To build these constituencies, these boards found that they needed to invest in two-sided marketing. It seems odd to think that before the 90s no one was really advertising online where to go to find a job – because there were only three options 1) know someone 2) walk in or 3) look at the local newspaper. One of the primary ways that job boards sold to customers in the late 90s was to figure out how to market to people. Remember the Monster Super Bowl kids ad? It still holds strong today if you watch it.

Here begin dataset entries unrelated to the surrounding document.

First-principles data

ordered Ge0.7Si0.3 [R3m, No. 160]
functional: GGA-PBE
atomic volume: 22.7 A^3/atom

TiSiO4 [F-43m, No. 216]
functional: WC
lowest optical phonon frequency at Γ (imaginary shown as negative): 16.85 cm⁻¹

HgGeBi2 [P3m1, No. 156], cell parameters taken from HgSiBi2
functional: PW91
density of electronic states g(E) within roughly 0.2 eV on either side of the Fermi level: 0.494 states/eV per atom
mean magnitude of the group velocity on the Fermi surface: 4.673 10⁵ m/s

RuBiO3 [Pm-3m, No. 221]
functional: PW91
net magnetization: 0.19 μB/atom

K2SbNbO6 [P4/mmm, No. 123]
functional: HSEsol
calculated lowest direct band-gap energy E_dir: 2.757 eV

GaLuO3 [R-3, No. 148]
functional: GGA-PBE
remark: doubtful: it includes the strain energy of another functional's geometry
formation energy per atom: -2.57 eV per atom

Al2BN3 [P6_3mc, No. 186]
functional: r²SCAN
CBM effective mass: 0.49 m_0

FeCoPtNi [Pmmm, No. 47], (001) biaxial strain, ε_∥ = +1.6%, ε_⊥ = 0
functional: GGA-PBE
net magnetization: 1.41 μB/atom
measured: unstrained Fe0.25Co0.25Ni0.25Pt0.25 (alloy, Fm-3m): saturation moment per atom = 1.456 μB (50 K, isothermal magnetization curve)

Na2TaNbO6 [R3]
functional: PET-OMat-S (machine-learned potential)
lowest optical phonon frequency at Γ (imaginary shown as negative): 132.4 cm⁻¹

ZnSnO3 [R32]
functional: LDA+U
calculated lowest direct band-gap energy E_dir: 1.702 eV
measured: ZnSnO3 (R-3): band gap = 3.7 eV (powder, optical absorption)

rock salt AgCl, uniaxial strain ∥ [001]: -1.6%
functional: GGA-PBE
mass density: 5.415 g/cm3
average nearest-neighbor distance: 2.758 angstrom
shortest Ag–X distance (X in the first shell): 2.758 angstrom
longest Ag bond length in the first coordination shell: 2.823 angstrom
mean ε_trans: 0.707 %
measured: unstrained AgCl (cerargyrite, NaCl type, Fm-3m): density = 5.5 g/cm³

Si6Ge5Sn [P3m1, No. 156], uniaxial strain ∥ [0001]: -1%
functional: GGA-PBEsol
density of electronic states g(E) within roughly 0.4 eV on either side of the Fermi level: 0.078 states/eV per atom
strain energy per atom: 1.040 meV atom⁻¹
uniaxial stress (+ tensile, − compressive): -1.487 GPa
Calculated properties

crystal	system	method	nearest-neighbour P_ads–Ru_surf distance [Å]	internal F-P bond length of the adsorbate [Å]
PF3 on O/Ru(0001) at an O precoverage of 7.5 atoms/nm²	A = 1.59 nm²	rev-vdW-DF2	2.26	1.57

The rise of the internet in households and the birth of Google sparked the notion that making the experience of searching for a job should benefit the people searching and the people hiring.

 

“Indeed was just better, smarter, more nimble…and went to where the puck was going.” – Alex Murphy

 

Regardless of how online job boards arose, something unexpected occurred – the rise in the number of candidates…and more importantly unqualified candidates. In fairly short order, the hiring companies started getting a lot of candidates, many of whom seemed fairly unqualified. Most companies made the change to online advertising to increase their reach to more candidates, without recognizing that it was a double edged sword – with the increase in candidates, it also increased the number of unqualified candidates.

The rise in applicants gave way to the rise in applicant tracking systems.

 

“If you don’t have applicants, you don’t need a tracking system” – Alex Murphy

 

“..and those applicant tracking systems aren’t applicant generating systems…and it has to be relatively easy to apply.”

And the rise of more tech gave way to more searches (the 2000s). Google is perpetually interested in trying to service the pages on the internet that have the answer to a question – but where are we at now with Google for Jobs?

The job category is not much different than any other category. From real estate to cars to jobs – Google will cater to the best piece of content. Google for Jobs is just MORE organization for job content, inside of a search engine. Job boards have more data to publish so it can climb the data ladder. And right now their priority is improving the user experience. There is more and more focus on Direct Apply options so people can search, click, apply.

But where is Google getting their money? The answer is simple – everywhere – but job boards are spending the least because they do not need to drive that experience with their users. There is no shortage of job seekers.

Companies were getting applicants, by the truckload, and in blink of an eye you have more than just an explosion of online job boards, applicants galore, but also the growth of the TA Tech/HR Tech ecosystem.